And those are just the ones I know about.

It's probably just my overdeveloped sense of reason, but wouldn't you think that the "party  of ideas" embodied by Abramoff, Cunningham, DeLay, Harris, Burns, Santorum, Foley, Hastert, and Rove would be a little more careful in choosing subjects on which to shoot their mouths off?

The items about Franken and Schmidt are particularly absurd.

The Franken ad accuses Franken of having compared conservatives to Nazis "who should drink poison and die."  Anyone who knows anything about Franken immediately knows that's nonsense.  But the GOP spokes-sleaze quotes Bernard Goldberg's book.  The problem?  Goldberg creates an imaginary interview of Franken, in which Goldberg imagines Franken saying that.
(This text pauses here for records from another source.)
Calculated properties

1. rhombohedral In2Pd4MgY (space group #166): r2SCAN meta-GGA mean Bader basin volume (Y) 13.9 Å³, mean Bader basin volume (Mg) 5.7 Å³, mean Bader basin volume (Pd) 21.8 Å³, mean Bader basin volume (In) 18.4 Å³
2. rhombohedral RbNaB2F8 (space group #166): r2SCAN shifted to the HSE06 gap refractive index at long wavelengths 1.36, electronic permittivity 1.84, refractive index at 589 nm 1.36, birefringence at long wavelengths 0.001, birefringence at 589 nm 0.001, Abbe number 150
3. RbHgI3·H2O (space group Cc): r2SCAN+rVV10 quadrupole coupling size (O) 9.52 MHz, highest NQR line (O) 2.61 MHz
4. tetragonal Fe4NbTi3 (space group #123): r2SCAN meta-GGA (remark: metallic, and in good metals electrons carry most of the heat) bulk over shear modulus 1.75, longitudinal sound speed 5.32 km/s, transverse sound speed 3.03 km/s, mean sound speed 3.37 km/s, Debye temperature 418 K, minimum lattice thermal conductivity 1.1 W/(m K)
TiMnO$_3$-II, -2.4% biaxial strain in the (0001) plane by DFT-PBEsol => theoretical direct gap E$_g$,dir 0.639 eV
BaSrZr2O6 (space group Imm2), -1% uniaxial strain along [100] by DFT-PBEsol => theoretical band gap 3.50 eV
Hg$_2$ZnTe$_3$ (space group I4/mmm, #139) by DFT-PBEsol => V/N 25.7 Å³ per atom
RbIBr$_6$ (space group R-3m, #166) by DFT-PBEsol => Hill-averaged shear modulus G$_H$ 5.37 GPa, modulus of elasticity (Hill average) 13.77 GPa, elastic constant C$_{11}$ 13.12 GPa, elastic constant C$_{12}$ 5.75 GPa, elastic constant C$_{13}$ 11.77 GPa
TiRuNi$_3$Al$_3$ (space group Amm2, #38) by r²SCAN+rVV10 (remark: doubtful: it includes the strain energy of another functional's geometry) => formation energy from the elements -0.68 eV atom⁻¹
NaLiVF$_6$ (space group P312, #149) by DFT (LDA) => V/N 10.5 Å³ per atom
In6Te2Se3S (space group P3m1) by SevenNet-0+D3(BJ) (machine-learned potential) (remark: without LO-TO splitting) => ω$_{max}$(Γ) 236 cm⁻¹
SbTaO$_4$ (space group Cmc2$_1$, #36) by DFT-r2SCAN => formation energy from the elements -2.38 eV atom⁻¹
ordered NiZr$_{0.625}$Ti$_{0.375}$ (space group I4/mmm, #139) by DFT-PBEsol => V/N 14.8 Å³ per atom
Na3Mn2BiO6 (space group C2) by SevenNet-0 (machine-learned potential) (remark: without LO-TO splitting) => ω$_{max}$(Γ) 474 cm⁻¹
In$_6$Ag$_2$Ga (space group P-3m1, #164) by revTPSS => mean density of states in a window of roughly ±0.2 eV centred on E$_F$ 0.383 states/eV per atom
AgMnF3 (space group Pm-3m) by PET-OMat-S (machine-learned potential) => Hill-averaged shear modulus G$_H$ 18.19 GPa, modulus of elasticity (Hill average) 50.30 GPa, elastic constant C$_{11}$ 119.7 GPa, elastic constant C$_{12}$ 47.22 GPa, elastic constant C$_{44}$ 11.03 GPa, ν$_H$ 0.383
Zr10NbW (space group P-1) by DFT-HSE06 => theoretical band gap 0.00 eV
Sb$_2$SeS$_2$, free-standing 2D crystal, +1.5% biaxial strain in its plane by HSE06@PBE => theoretical direct gap E$_g$,dir 1.728 eV
In$_4$Ga$_3$N$_6$Sb (space group R3m, #160) by DFT-r2SCAN => density ρ 6.356 g/cc, average nearest-neighbor distance ⟨d$_{NN}$⟩ 2.095 Å, lattice parameter along the a axis 3.392 Å, lattice constant c 68.77 Å, N-site bond length averaged over the 4 nearest neighbours 2.095 Å
matlockite-type bismuthyl bromide by DFT (LDA) => effective mass of electrons 0.35 m0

First-principles data

- HfN in P63/mmc, uniaxial strain ε = +2.4% along [0001]: PBE min. optical phonon freq. at Γ (imag. as negative) 116.3 cm^-1
- Ca2TiMnO6 in P4/mmm: PET-OMat-S (machine-learned potential) (remark: not the ground state) min. optical phonon freq. at Γ (imag. as negative) -91.27 cm^-1
- V3Fe3Ga2C2 in P-4m2: MACE-MPA-0 (machine-learned potential) min. optical phonon freq. at Γ (imag. as negative) 72.34 cm^-1
- P, sheet, -0.8% uniaxial strain along a shortest lattice vector: PBEsol min. optical phonon freq. at Γ (imag. as negative) 115.1 cm^-1
- Nb3Ti2Si3 in P63/mcm: PET-OMAD-S (machine-learned potential) min. optical phonon freq. at Γ (imag. as negative) 66.08 cm^-1
- In3Al5N8 in Pm: r2SCAN min. optical phonon freq. at Γ (imag. as negative) 82.42 cm^-1, average ε∞ 5.168, n∞ (orientational average) 2.273
- rutile HfO2: PBE min. optical phonon freq. at Γ (imag. as negative) 94.03 cm^-1, average ε∞ 4.644, n∞ (orientational average) 2.155, birefringence n∥ − n⊥ relative to the optic axis 0.136 [measured: HfO2 (phase not stated): electronic permittivity 4 (refractive index squared), refractive index 1.95 (infrared)]
- YGaN2 in P-4m2: SevenNet-l3i5 (machine-learned potential) min. optical phonon freq. at Γ (imag. as negative) 158.4 cm^-1
- rock-salt AgCl, (111) biaxial strain, ε = -2%: PBE min. optical phonon freq. at Γ (imag. as negative) 91.79 cm^-1, average ε∞ 4.991, n∞ (orientational average) 2.234, birefringence n∥ − n⊥ relative to the optic axis 0.036 [measured: unstrained AgCl (Fm-3m): electronic permittivity 4 (square of refractive index); unstrained AgCl (cubic, Fm-3m): refractive index 2.071 (293 K)]
- PbSi5N8 in Pm: PET-OMAD-S (machine-learned potential) min. optical phonon freq. at Γ (imag. as negative) 71.82 cm^-1
- LiAg2Cd in Fm-3m, same cell size and shape as ScAg2Cd: PBEsol min. optical phonon freq. at Γ (imag. as negative) 70.93 cm^-1
- In2SbCl in Pmn21, uniaxial strain ε = +1% along [010]: PBEsol min. optical phonon freq. at Γ (imag. as negative) 10.32 cm^-1
- SrCa2F6 in I4/mmm: PET-MAD-S 1.6 (machine-learned potential) min. optical phonon freq. at Γ (imag. as negative) 104.8 cm^-1
- W2Mo5CrN8 in Pm: SevenNet-0 (machine-learned potential) min. optical phonon freq. at Γ (imag. as negative) 27.57 cm^-1
- WMoS4, nanosheet, under an in-plane biaxial strain of -1%: Stillinger-Weber (force field) min. optical phonon freq. at Γ (imag. as negative) 142.4 cm^-1
- AlN in F-43m, ε = +2% along [001], all other strain components zero: r2SCAN min. optical phonon freq. at Γ (imag. as negative) 641.4 cm^-1, average ε∞ 4.291, n∞ (orientational average) 2.071, birefringence n∥ − n⊥ relative to the optic axis -0.001 [measured: unstrained AlN (wurtzite, P63mc): refractive index 2.15 (300 K, infrared); unstrained AlN (zinc blende, F-43m): electronic permittivity 4.2]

Within PBEsol, Al2B3N5 in R3m (+3% uniaxial strain along [0001], other dimensions held) is found to have a me* of 0.46 m_0.
MgCd2ZnO4 in P3m1 was studied in r2SCAN+D3(BJ), where its me* equals 0.17 m_0.
Si2GeN4 in P21/m (+1.2% shear strain between [100] and [010]) was studied in r2SCAN, where its me* equals 0.42 m_0.
4H-gallium selenide (+0.5% uniaxial strain along [11-20]) was studied in rev-vdW-DF2, where its me* equals 0.09 m_0. Experiment gives unstrained GaSe (hexagonal, P63/mmc) an electron mass of 1.6 m_e (along c).
Within PBE, ordered Hf0.25Ti0.75O2 in C2/m (-1.5% uniaxial strain along [010]) (remark: doubtful) is found to have a me* of 0.85 m_0.
InAlO3 in I4/mcm was studied in PBEsol, where its me* equals 0.22 m_0.
Within r2SCAN, sodium fluoride (NaF) in Pm-3m is found to have a me* of 0.54 m_0.
Within PBE, KLaTi2O6 in P4/mmm (-1.6% biaxial strain in the (001) plane) (remark: doubtful) is found to have a me* of 0.62 m_0.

Computed values

cubic cadmium fluoride was studied in DFT (r2SCAN), where its net magnetic moment μ equals 0.00 μB/atom. Within r2SCAN+rVV10, In4As3Se (space group I-42m) is found to have a net magnetic moment μ of 0.00 μB/atom. Within DFT (r2SCAN), TiNb2C3 (space group I41/amd) is found to have a net magnetic moment μ of 0.00 μB/atom. CsRbAl6Ge2Sb4 (space group Pmn21) was studied in hybrid DFT (HSE06), where its net magnetic moment μ equals 0.00 μB/atom. HgGa2O4 (space group Pnma) was studied in DFT (r2SCAN), where its net magnetic moment μ equals 0.00 μB/atom. SrAl13Bi3Sb10Te (space group P3m1) was studied in r2SCANh, where its net magnetic moment μ equals 0.00 μB/atom. ordered Mg0.8Cd0.2S (space group Cmc21) was studied in DFT (r2SCAN), where its net magnetic moment μ equals 0.00 μB/atom. Within DFT (r2SCAN), Zr3NbBe2B6 (space group P6/mmm) is found to have a net magnetic moment μ of 0.00 μB/atom. Ni3Ga2Al (space group P212121) was studied in DFT (r2SCAN), where its net magnetic moment μ equals 0.00 μB/atom. Within r2SCAN+rVV10, ordered HfTe0.5Se0.5 (space group P-6m2) is found to have a net magnetic moment μ of 0.00 μB/atom. KBiTi2O6 (space group R3) was studied in DFT (r2SCAN), where its net magnetic moment μ equals 0.00 μB/atom. Within DFT (r2SCAN), BeCdZn2P4 (space group Pc) is found to have a net magnetic moment μ of 0.00 μB/atom. La2Ni2O5 (space group C2/c) was studied in r2SCAN+U, where its net magnetic moment μ equals 0.00 μB/atom. Within DFT (r2SCAN), ReGa2Ge (space group P42/mnm) is found to have a net magnetic moment μ of 0.00 μB/atom. Within r2SCANh, Ba2HgMoO6 (space group I4/m) is found to have a net magnetic moment μ of 0.00 μB/atom. Within DFT (r2SCAN), Si3(BO3)4 (space group I-43d) is found to have a net magnetic moment μ of 0.00 μB/atom. Within r2SCAN+rVV10, BiV3O9 (space group C2/m) is found to have a net magnetic moment μ of 0.00 μB/atom. SrCa3Bi2O2 (space group Fmm2) was studied in rev-vdW-DF2, where its net magnetic moment μ equals 0.00 μB/atom. Pt2TiO4 (space group I41/amd) was studied in r2SCAN+U, where its net magnetic moment μ equals 0.00 μB/atom. Within DFT (r2SCAN), YSc6Se8 (space group Fm-3m) is found to have a net magnetic moment μ of 0.00 μB/atom. Within DFT (r2SCAN), HfZr2N4 (space group Imma) is found to have a net magnetic moment μ of 0.00 μB/atom. Within DFT (r2SCAN), Lu3InO6 (space group R-3) is found to have a net magnetic moment μ of 0.00 μB/atom. TiV3C4 (space group R-3m) was studied in DFT (r2SCAN), where its net magnetic moment μ equals 0.00 μB/atom. NaTh2Si6N11 (space group P4bm) was studied in DFT (r2SCAN), where its net magnetic moment μ equals 0.00 μB/atom.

Computed values

Hf1 Mn1 O8 Sb2 (space group Cmmm, #65) by r2SCAN+U -> shear modulus 92.6 GPa, modulus of elasticity 239 GPa, Poisson's ratio 0.29, density 6.94 g/cm^3, bulk modulus (K) 185 GPa, A^U 1.7
Ti2TaO6 (space group C2/m) by r2SCAN+U -> splitting between the top valence band and the next same-spin band 2.41 eV
Pt3 Si1 (space group I4/mcm, #140) by r2SCAN -> interband imaginary permittivity ε″ at 0.5 eV 61, interband imaginary permittivity ε″ at 0.75 eV 44, interband imaginary permittivity ε″ at 1 eV 33, interband imaginary permittivity ε″ at 1.25 eV 32, interband imaginary permittivity ε″ at 1.5 eV 29, interband imaginary permittivity ε″ at 2 eV 26
F2 Na1 O2 Sb1 (space group P21/c, #14), 121Sb Mössbauer effect by r2SCAN -> Sb Mössbauer shift δ (w.r.t. InSb) 8.89 mm/s, Sb Mössbauer quadrupole coupling constant e²qQ 3.83 mm/s, zz component of the Sb electric-field-gradient tensor in its principal axis system -8.73 ×10²¹ V/m², EFG asymmetry parameter η at the Sb site 0.68
Al1 Cu1 La2 Se5 (space group Cmc21, #36) by r2SCAN shifted to the HSE06 gap -> RI at 589 nm (along a) 3.20, refractive index along the b axis at 589 nm 3.17, refractive index nc at 589 nm 3.38
Al4 Au3 Pu2 Si2 (space group Cmmm, #65) by r2SCAN -> atomic volume 19.4 Å³/atom
Co1 Pd1 Te4 (space group C2/m, #12) by r2SCAN+rVV10 -> shear modulus 27.6 GPa, modulus of elasticity 71.1 GPa, Poisson's ratio 0.29, density 7.94 g/cm^3, bulk modulus (K) 50.3 GPa, A^U 1.4
Co2 Ge2 U1 (space group C2/m, #12) by r2SCAN -> magnetic moment 0.00 μB/atom
Cu1 Pt6 Sn1 (space group P4/mmm, #123) by r2SCAN -> average Bader volume of Pt 16.6 Å³, average Bader volume of Cu 10.1 Å³, average Bader volume of Sn 13.2 Å³
Co1 Mn1 O12 P4 (space group C2/c, #15) by r2SCAN+U -> average Bader volume of Co 9.1 Å³, average Bader volume of Mn 10.0 Å³, average Bader volume of P 2.8 Å³, average Bader volume of O 15.7 Å³
Nb1 Pt2 Ti5 (space group P-4m2, #115) by r2SCAN -> small-sphere absorption in water over the 400–700 nm range 16 μm²/μm³, small-sphere absorption in water over the 700–1350 nm range 2.9 μm²/μm³
B1 Ga2 Ir3 (space group Pmm2, #25) by r2SCAN -> ρλ along the worst axis 18.9 ×10⁻¹⁶ Ω m²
DFT results

1. As1 Na1 O4 Tl2 (space group P2_1/m, no. 11): DFT-r2SCAN avg. Bader charge (Na) 0.89 e, avg. Bader charge (Tl) 0.74 e, avg. Bader charge (As) 2.76 e, avg. Bader charge (O) -1.28 e
2. Ba2 In1 Pt2 Sn3 (space group Cm, no. 8): DFT-r2SCAN avg. Bader charge (Ba) 1.25 e, avg. Bader charge (Pt) -1.38 e, avg. Bader charge (In) 0.10 e, avg. Bader charge (Sn) 0.05 e
3. Al1 La1 Mg1 Pd2 (space group P4/nmm, no. 129): DFT-r2SCAN avg. Bader charge (La) 1.53 e, avg. Bader charge (Mg) 1.39 e, avg. Bader charge (Pd) -2.18 e, avg. Bader charge (Al) 1.45 e
4. Hf2 Mn1 Pt1 (space group P4/mmm, no. 123): DFT-r2SCAN avg. Bader charge (Hf) 1.46 e, avg. Bader charge (Mn) -1.07 e, avg. Bader charge (Pt) -1.84 e
5. P2 Se1 (space group P2_1/m, no. 11): r2SCAN+rVV10 avg. Bader charge (P) 0.12 e, avg. Bader charge (Se) -0.24 e
6. double perovskite La2ZnRhO6: DFT-r2SCAN avg. Bader charge (La) 2.16 e, avg. Bader charge (Zn) 1.39 e, avg. Bader charge (Rh) 1.56 e, avg. Bader charge (O) -1.21 e
7. C4 La2 Mn1 (space group Ibam, no. 72): DFT-r2SCAN avg. Bader charge (La) 1.67 e, avg. Bader charge (Mn) 0.90 e, avg. Bader charge (C) -1.06 e
8. Ag1 Al1 Cr4 Se8 (space group F-43m, no. 216): DFT-r2SCAN avg. Bader charge (Ag) 0.34 e, avg. Bader charge (Al) 2.19 e, avg. Bader charge (Cr) 1.27 e, avg. Bader charge (Se) -0.95 e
Computed values

Task: estimate the r²SCAN+rVV10 result for monoclinic Pb3SBr4 in P21/m, monoclinic.
Answer: volume 31.1 Å³ per atom

Q: What does r2SCAN give for monoclinic Mg2Hg2RuO6 in C2/m, monoclinic?
A: The volume is 13.6 Å³ per atom.

Task: estimate the r2SCAN result for Li2PbCdF8 in Cmmm.
Answer: volume 12.9 Å³ per atom

Task: estimate the r2SCAN result for Sc8MnGa2 in Immm.
Answer: volume 21.6 Å³ per atom

Task: estimate the r2SCAN result for tetragonal Ti2Co2Pt2ZnAl in P-4m2, tetragonal.
Answer: volume 13.8 Å³ per atom

Task: estimate the r2SCAN result for orthorhombic Y3Co3Si7 in Amm2, orthorhombic.
Answer: volume 15.8 Å³ per atom

Task: estimate the r²SCAN+U result for monoclinic K5U2Cl12 in C2/m, monoclinic.
Answer: volume 28.7 Å³ per atom

Task: estimate the r2SCAN result for cubic Sc4FeGa12 in Im-3m, cubic.
Answer: volume 16.7 Å³ per atom

Task: estimate the r2SCAN result for monoclinic W2Fe3Ir4 in C2/m, monoclinic.
Answer: volume 13.9 Å³ per atom

Task: estimate the r²SCAN+U result for triclinic Mn7Sb(PO4)12 in P1, triclinic.
Answer: volume 11.5 Å³ per atom

Task: estimate the r2SCAN result for trigonal CrMnFe in P-3m1, trigonal.
Answer: volume 12.6 Å³ per atom

Task: estimate the r2SCAN result for hexagonal YAg2In in P63/mmc, hexagonal.
Answer: volume 21.9 Å³ per atom
As measured, YAg2In (Fm-3m) has a volume of 20.66 Å³/atom (diffraction).

Q: What does r²SCAN+rVV10 give for Zr2Br3Cl3 in Pm?
A: The volume is 28.7 Å³ per atom.

Q: What does r2SCAN give for orthorhombic AuSn5 in Cmmm, orthorhombic?
A: The volume is 25.7 Å³ per atom.

Q: What does r2SCAN give for orthorhombic NaGaP2S6 in Fdd2, orthorhombic?
A: The volume is 23.9 Å³ per atom.

Task: estimate the r²SCAN+rVV10 result for Bi2Ta3Se6 in P63/mcm.
Answer: volume 25.1 Å³ per atom

Q: What does r²SCAN+rVV10 give for orthorhombic PbZnO2 in Pmn21, orthorhombic?
A: The volume is 15.8 Å³ per atom.

Q: What does r²SCAN+U+rVV10 give for trigonal TlBiCoCl6 in P312, trigonal?
A: The volume is 29.6 Å³ per atom.

Task: estimate the r²SCAN+rVV10 result for monoclinic C11H8Br2N4 in Cc, monoclinic.
Answer: volume 11.3 Å³ per atom

Task: estimate the r2SCAN result for TiNbMn in Imma.
Answer: volume 16.3 Å³ per atom

Q: What does r2SCAN give for rhombohedral PdPtAu2 in R3m, rhombohedral?
A: The volume is 16.3 Å³ per atom.

Q: What does r2SCAN give for tetragonal Ca3Ga in P42/n, tetragonal?
A: The volume is 32.9 Å³ per atom.

Q: What does r2SCAN give for La3RhSn2 in Pnma?
A: The volume is 30.1 Å³ per atom.

Q: What does r²SCAN+rVV10 give for monoclinic Tl2CaPbBr6 in P21/c, monoclinic?
A: The volume is 33.5 Å³ per atom.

Computed values

1. triclinic Ag₂LiInBr₂Cl₄ (P1, No. 1): DFT (PBEsol) (remark: without LO-TO splitting) highest optical phonon frequency at Γ 255 cm⁻¹
2. orthorhombic TiMoSiGe (Pmm2, No. 25): PET-OMAD-S (machine-learned potential) formation energy from the elements -0.37 eV/atom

Computed values

GaAlTe3 (#155) / PET-OMAD-S (machine-learned potential) / shear modulus (Hill average) 13.89 GPa / Young's modulus (Hill average) 38.47 GPa / elastic constant C11 83.90 GPa / elastic constant C12 49.10 GPa / elastic constant C13 37.96 GPa / elastic constant C33 84.79 GPa
InGa2Al2N5 (Imm2) / SG4 / electron effective mass 0.20 electron masses
Au2Cu2SnSb (#160) / r²SCAN / resistivity times mean free path, ρλ (along c) 20.04 10⁻¹⁶ Ω m²
Ga5P3Se3 (Pmm2) / GGA-PBEsol / electron effective mass 0.20 electron masses
OsC4O4 (#72) / r2SCAN+rVV10 / density 3.684 g/cm³ / mean distance to the nearest neighbour 1.232 Å / lattice constant a 6.750 Å / lattice constant b 13.96 Å / lattice constant c 5.782 Å / mean distance from the Os site to its 4 nearest neighbours 1.942 Å
NaBiSn2O6 (Imm2) / MACE-MPA-0 (machine-learned potential) / formation energy -1.67 eV per atom
L10 MnPd (#123) / r²SCAN (remark: not the ground state) / magnetic moment 2.30 μB per atom
Sr2IrRuFe2Ge4 (#21) / HSEsol / theoretical band gap 0.00 eV
Mg2NiPd (#225), keeping the Mg2NiCu lattice / r²SCAN (remark: doubtful: the cells may be in different spin or electronic states, so their differences needn't come from the stated change; without LO-TO splitting) / highest zone-center phonon 321 cm⁻¹
Sn4Se5S3 (Cm) / HSE06 / theoretical band gap 1.18 eV
alpha-Zr2N2S, uniaxial strain ε = -2.4% along [0001] / r²SCAN / volume 14.4 Å³ per atom; vs measured: unstrained Zr2N2S (P-3m1): volume = 14.43 Å³/atom (diffraction)
fcc Ca, +3% [111] uniaxial strain, lateral dimensions fixed / r²SCAN / resistivity from phonons at 300 K (in the basal plane) 5.513 μΩ cm / resistivity from phonons at 300 K (along c) 5.932 μΩ cm / electron-phonon coupling constant λ 0.128 / electrons' mean free path at 300 K 24.26 nm; vs measured: unstrained Ca (Fm-3m): resistivity = 3.6 μΩ cm (298 K, conductivity)
BiRhI6 (#5), uniaxial strain ε = -2.25% along [100] / rVV10 / volume 38.3 Å³ per atom
Y2MnRe3Al4C2 (#69), keeping the Y2MnFe3Al4C2 lattice / AM05 / density of states within about 0.4 eV of the Fermi level 0.528 states/eV per atom / spin polarisation near the Fermi level -2.39 % / largest spin moment on one atom 0.930 μB
HfRu2As2 (#139), keeping the HfRu2P2 lattice / r²SCAN / theoretical band gap 0.00 eV
Ir3Zn (#123) / rev-vdW-DF2 / theoretical band gap 0.00 eV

At the DFT-HSE06 level, wolframite WNiO4 (remark: not the ground state) shows a magnetic moment of 0.3 μ_B/atom.
At the DFT-HSE06 level, AlZn2V (P4/mmm) shows a calculated band-gap energy of 0.0 eV.
At the DFT-r2SCAN level, Hf3TeSe2H3I3 (Cm) shows a directionally averaged hole effective mass (harmonic mean) of 0.696 mₑ.
At the DFT-PBEsol level, ordered ZnS0.25Se0.75 (P-43m) (at 6 GPa) shows a volume of 20 Å^3/atom.
According to PBEsol+D3, Mg3CdO4 (Pmmm) (-0.75% uniaxial strain along [100]) has a strain energy of 0.492 meV/atom and a tension-positive uniaxial stress of -2.060 GPa.
At the DFT-PBEsol level, chalcopyrite SnCdP2 (I-42d) (+6.75% shear strain between [001] and [100]) shows a strain energy of 14.61 meV/atom and a τ_shear of 2.769 GPa.
At the SevenNet-l3i5 (machine-learned potential) level, AlGaAgNi (F-43m) shows a frequency of the lowest Γ-point optical mode (negative values denote imaginary frequencies) of 103.5 cm^-1.
According to DFT-PBEsol, SnGe3RuP4 (P1) (remark: doubtful) has a mean electronic dielectric constant ε_∞ of 19.07 and a long-wavelength refractive index n_∞ averaged over polarisation directions of 4.367.
At the PET-OMAD-S (machine-learned potential) level, MgSnPAs (I212121) shows a volume of 26 Å^3/atom.
According to PET-OMat-S (machine-learned potential), RhLa2Te (R-3m) has a volume of 30 Å^3/atom.
According to SevenNet-0 (machine-learned potential), AuCa2O2Br (R-3m) has a frequency of the lowest Γ-point optical mode (negative values denote imaginary frequencies) of 62.84 cm^-1.
At the SevenNet-0 (machine-learned potential) level, BiCu2In (Pmmn) (remark: without LO-TO splitting) shows a maximum zone-center phonon frequency (no LO-TO splitting) of 202 cm^-1.
At the MACE-MPA-0 (machine-learned potential) level, Al4N3P (P3m1) (at 6 GPa) shows a frequency of the lowest Γ-point optical mode (negative values denote imaginary frequencies) of 96.94 cm^-1.
At the DFT-r2SCAN level, Al3PAs2 (P3m1) (at 3 GPa) shows a frequency of the lowest Γ-point optical mode (negative values denote imaginary frequencies) of 70.56 cm^-1, an orientation-averaged phonon thermal conductivity at room temperature of 64.63 W/m·K, a κ_L (⊥ c, 300 K) of 71.20 W/m·K, a κ_L,c(300 K) of 51.47 W/m·K and an orientation-averaged phonon thermal conductivity at room temperature for isotopically pure material of 64.63 W/m·K.
In the lab, unstrained CoSi2 (Fm-3m) shows a resistivity of 15 μΩ cm (single crystal, 298 K, high residual resistivity from defects). In the lab, unstrained CoSi2 (fluorite, Fm-3m) shows a resistivity of 15 μΩ cm (298 K, approximate). According to DFT-PBEsol, fluorite-type CoSi2 (-1% uniaxial strain along [111]) has a phonon-limited basal-plane resistivity at room temperature of 9.037 μΩ cm, a ρ_c (phonon-limited, 300 K) of 8.954 μΩ cm, a λ_e-ph of 0.379 and an average distance an electron travels between collisions at room temperature of 10.90 nm.
At the SevenNet-0+D3(BJ) (machine-learned potential) level, ZrTeHBr (R3m) shows a compression modulus of 34 GPa.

What the hell.  If they can claim "mission accomplished" and detailed knowledge of the location of sites of WMD, they obviously aren't too good at distinguishing the imaginary from the real.

The Jean Schmidt item...that's pure Schmidt.  Not only does she accuse someone not subject too the House rules of violating the House rules, but her complaint is that her opponent, Victoria Wulsin, had the audacity to release an ad that uses a clip of Schmidt's now-famous speech on the House floor in which she told Rep. Murtha that "cowards cut and run, Marines never do."

That's absurd because Schmidt broke a House rule in making that speech.  Those rules prohibit House members from referring to another member by name or disparaging another member on the House floor.  That's why Schmidt's speech caused such a furor and drew so many boos and catcalls from her fellow House members.